The report is filled with interesting aggregate information about the careers, movements, and backgrounds of corporate executives. There are worse ways to spend a few free minutes than browsing through it. Here is a sampling:
> Year to date, the financial and industrial sectors have seen the greatest CFO turnover (15.1%). Retail has seen the lowest (6.8%).
> Companies that seek to hire a finance chief with prior experience in the role may be out of luck. Just 18.5% of sitting CFOs held the title in their immediately previous position.
> The percentage of CEOs who were finance chiefs in their immediately previous position ticked up this year, to 6.9% from 6.2%
> The count of female CFOs has reached an all-time high at 12.5%, almost exactly double the 6.3% recorded in 2004, the debut year for the Volatility Report. The financial sector has the most women in charge of finance (20), and the health-care sector the fewest (3).
> The prevalence of ethnically and racially diverse finance chiefs has shot up even more. Whereas in 2004 the number of Hispanic/Latino, African-American, and Asian/Indian CFOs was just 18, there are now almost three times that many (53).
> Does it seem like most CFOs started out in public accounting? If so, it’s an illusion. Only 39% of them have that experience in their background.
> The proportion of companies with a COO fell for the 17th time in the past 19 years, to just 31.5%.

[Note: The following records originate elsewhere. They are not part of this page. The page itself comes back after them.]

{"formula": "Au₇Ag₃Sn₂Bi₃", "sg": "P3m1", "case": "pressurized to 1.5 GPa", "xc": "PET-OMat-S (machine-learned potential)", "average volume per atom [Å³ per atom]": 23.2}
{"formula": "B2NSb", "sg": "P3m1", "case": "on the lattice of B2NAs", "xc": "PBE", "computed VBM–CBM gap [eV]": 0.00}
{"formula": "Sb₂O₅", "sg": "I4/mmm", "xc": "PBE", "mean density of states in a window of roughly ±0.2 eV centred on EF [states/eV per atom]": 0.186}
{"formula": "CoBr₂", "case": "two-dimensional (2D) nanosheet, uniaxial Δa/a0 = +2.4% at fixed transverse dimensions, with a the shortest lattice vector", "xc": "PBEsol", "mean distance to the closest neighbouring atom [angstrom]": 2.531, "distance between the outermost atomic planes [angstrom]": 2.820, "distance from cobalt to the closest atom in its first coordination shell [angstrom]": 2.531, "longest center-to-vertex distance in the Co coordination polyhedron [angstrom]": 2.549}
{"formula": "Zn2InAl3O8", "sg": "Cm", "case": "-1% uniaxial strain along [100]", "xc": "HSE06@PBE", "computed VBM–CBM gap [eV]": 3.98}
{"formula": "NaTlZn₂F₆", "sg": "Pmm2", "case": "pressurized to 5 GPa", "xc": "PBEsol", "remark": "doubtful", "hole effective mass mh* harmonically averaged over directions [mₑ]": 1.422}
{"formula": "cubic double perovskite Ba₂YNbO₆", "case": "-0.5% (111) biaxial strain", "xc": "HSE06@PBE", "computed VBM–CBM gap [eV]": 4.82, "experimental value": "unstrained Ba2YNbO6 (Fm-3m): band gap 3.8 eV (powder, diffuse reflectance)"}
{"formula": "Fe₅Pt₃Ni₂", "sg": "P2/m", "xc": "r²SCAN", "remark": "doubtful: it includes the strain energy of another functional's geometry", "formation enthalpy [eV atom⁻¹]": -0.20}
{"formula": "HfZr₅N₆", "sg": "P6̄m2", "xc": "PBE", "mean density of states in a window of roughly ±0.4 eV centred on EF [states/eV per atom]": 0.269}
{"formula": "In₈Te₃Se₃S₂", "sg": "Pm", "xc": "PBE+D3(BJ)", "formation enthalpy [eV atom⁻¹]": -0.41}
{"formula": "Ba₂ZrTiO₆", "sg": "P4/mmm", "case": "+3% (001) biaxial strain", "xc": "PET-OMAD-S+D3(BJ) (machine-learned potential)", "energy difference ΔE with respect to the unstrained lattice [meV per atom]": 24.89, "direction-averaged in-plane stress σip (positive for tension) [GPa]": 9.356}
{"formula": "Au₃Cu₅O₄", "sg": "C2", "case": "at the lattice parameters of In₃Cu₅O₄", "xc": "PBEsol", "mean distance to the closest neighbouring atom [angstrom]": 1.945, "d_avg (Au site to first-shell neighbours) [angstrom]": 2.375}
{"formula": "Ga5AlN6", "sg": "P3m1", "case": "+1.2% biaxial strain in the (0001) plane", "xc": "PBEsol", "average volume per atom [Å³ per atom]": 11.4}
{"formula": "Mg₂Ni₃O₈", "sg": "P6₃mc", "xc": "PET-OMAD-S (machine-learned potential)", "remark": "without LO-TO splitting", "highest optical phonon frequency at Γ [cm-1]": 722}
{"formula": "YNiAl", "sg": "P6̄2m", "xc": "PET-OMat-S (machine-learned potential)", "average volume per atom [Å³ per atom]": 18.2}
{"formula": "CsSrCl₃", "sg": "P1", "case": "shear strain of +1.5% between the [100] and [010] directions", "xc": "LDA", "computed VBM–CBM gap [eV]": 4.57}
{"formula": "K₄V₂O₅", "sg": "C2/c", "xc": "PBE+U", "lattice constant a [angstrom]": 7.057, "b [angstrom]": 17.59, "c lattice constant [angstrom]": 7.046, "conventional-cell β [deg]": 99.70}
{"formula": "Mo₄S₃Se₃Te₂", "sg": "Pm", "xc": "LDA", "hole effective mass mh* harmonically averaged over directions [mₑ]": 1.018}
{"formula": "HfZr2VN4", "sg": "Pmm2", "xc": "LDA", "remark": "doubtful: it includes the strain energy of another functional's geometry", "formation enthalpy [eV atom⁻¹]": -1.88}
{"formula": "Hf₄CrN₅", "sg": "I4/m", "case": "(001) biaxial strain, ε∥ = -3%, ε⊥ = 0", "xc": "MS2", "remark": "doubtful: the cells may be in different spin or electronic states, so their differences needn't come from the stated change", "magnetic moment per atom [μB per atom]": 0.22}
{"formula": "CdI₂", "case": "two-dimensional (2D) nanosheet, isotropic in-plane strain of -1%", "xc": "GLLB-SC", "computed smallest direct gap [eV]": 4.036}
{"formula": "LaLuAl₂O₆", "sg": "I4̄2m", "case": "-1% [110] uniaxial strain", "xc": "PBE", "electron effective mass m* [mₑ]": 0.74}
{"formula": "V₂NbMoO₈", "sg": "Cmmm", "case": "+1.6% [001] uniaxial strain", "xc": "PET-OMat-S (machine-learned potential)", "remark": "doubtful: it relaxed to a cell whose proportions differ from the given one's by over 8%", "average volume per atom [Å³ per atom]": 11.4}
{"formula": "β-MoGe2", "sg": "I4/mmm", "case": "-1% biaxial strain in the (001) plane", "xc": "PBEsol", "lattice strain perpendicular to the (001) planes [%]": 0.505}
{"formula": "AlB₂N₃", "sg": "C2/m", "case": "pressurized to 0.5 GPa", "xc": "r2SCAN+rVV10", "longest center-to-vertex distance in the N coordination polyhedron [angstrom]": 1.509, "(V − V0)/V0 [%]": -1.366}
{"formula": "LaH₂F", "sg": "P6/mmm", "case": "-2% [112̄0] uniaxial strain", "xc": "PBEsol", "energy difference ΔE with respect to the unstrained lattice [meV per atom]": 2.377, "uniaxial stress (+ tensile, − compressive) [GPa]": -2.027}
{"formula": "InGa₃P₄", "sg": "P3m1", "xc": "TPSS", "average volume per atom [Å³ per atom]": 22.0}
{"formula": "Li₂Zn₂GaSb", "sg": "Pm", "case": "-1.2% (001) biaxial strain", "xc": "PBE", "average volume per atom [Å³ per atom]": 18.2}
{"formula": "2H-WSe₂", "case": "(0001) biaxial strain, ε∥ = -3.6%, ε⊥ = 0", "xc": "r2SCAN+D3(BJ)-ATM", "energy difference ΔE with respect to the unstrained lattice [meV per atom]": 44.11, "direction-averaged in-plane stress σip (positive for tension) [GPa]": -10.17}
{"formula": "Sn3Te2", "sg": "P21/m", "xc": "RPBE", "computed VBM–CBM gap [eV]": 0.00}
{"formula": "CeLaFe₂Pb₂", "sg": "P4mm", "xc": "PBEsol", "remark": "doubtful", "density [g/cm^3]": 9.377, "mean distance to the closest neighbouring atom [angstrom]": 2.801, "lattice constant a [angstrom]": 4.561, "c lattice constant [angstrom]": 6.853, "mean distance between the lead site and the 4 closest atoms [angstrom]": 2.720}
{"formula": "Pd", "sg": "Fm-3m", "case": "-1% biaxial strain in the (110) plane", "xc": "PBE", "mean density of states in a window of roughly ±0.2 eV centred on EF [states/eV per atom]": 2.224, "average vF [10⁵ m/s]": 2.775, "direction-averaged in-plane stress σip (positive for tension) [GPa]": -2.264}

> Less than 10% of CFOs are over 60 years of age. The oldest is Walter Berman of Ameriprise Financial, at 75. The youngest: David Knopf of Kraft Heinz, at 30. The average age is 53, and far more CFOs are 54 than any other age.
> The average age of hire is increasing for both CFOs and CEOs — 49.3 and 53.4 this year, respectively, compared with 44.0 and 45.9 in 2001.
> The longest-tenured finance chief is Jeffrey Julien at Raymond James Financial. He’s been living the CFO life for more than 31 years.